Now I was reading The Feynman Lectures on Physics and found this which I found somewhat peculiar and deep and thus want your assistance here. So here it goes:
The theorem concerning the motion of the center of mass is very interesting, and has played an important part in the development of our understanding of physics. Suppose we assume that Newton’s law is right for the small component parts of a much larger object. Then this theorem shows that Newton’s law is also correct for the larger object, even if we do not study the details of the object, but only the total force acting on it and its mass. In other words, Newton’s law has the peculiar property that if it is right on a certain small scale, then it will be right on a larger scale. If we do not consider a baseball as a tremendously complex thing, made of myriads of interacting particles, but study only the motion of the center of mass and the external forces on the ball, we find $F=ma$, where $F$ is the external force on the baseball, $m$ is its mass, and a is the acceleration of its center of mass. So $F=ma$ is a law which reproduces itself on a larger scale.
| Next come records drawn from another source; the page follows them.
| crystal | symmetry | case | theory | remark | result |
|---|---|---|---|---|---|
| GaCoMn2 | F-43m, cubic | - | DFT (r2SCAN) | - | N(E) within ~0.4 eV of E_F 0.420 states/eV per atom; near-E_F spin polarization 5.04 %; highest spin moment of any atom 3.581 Bohr magnetons |
| VN | I41md | Mn substituting for V, 1 in 18 | r2SCAN-L | doubtful: it includes the strain energy of another functional's geometry | ΔE_sub 2.24 eV |
| B3 AlSb | - | Cl_Sb, 1 in every 16 substituted | DFT (LDA) | doubtful: it includes the strain energy of another functional's geometry | ΔE_sub 1.09 eV |
| rock-salt SnSe | Fm-3m | Tl substituting for Sn, 1 in 16 | DFT (r2SCAN) | - | length of lattice vector a 6.022 Å; doped-site bond distance d_avg, averaged over the 6 nearest neighbours 3.107 Å; change in average atomic volume 0.000 % |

Now here, I do understand that the theorem of center of mass reproduces itself on a larger scale and can figure out why it is so, but I fail to understand how this theorem leads to the conclusion that newton's laws of motion also have this peculiar property.
Other than this, I want to know why Newtonian laws have this replicating property. Is it merely an experimental fact which we have observed and encountered every time we use Newtonian mechanics? Or is there something subtle in the laws themselves which grants them this property of replication on larger scales.
PS: I would request you all to avoid use of concepts of quantum mechanics or something advanced as I'm not in a position to understand that all now. I am only familiar with Newton's laws.
I ask for your help in this regard.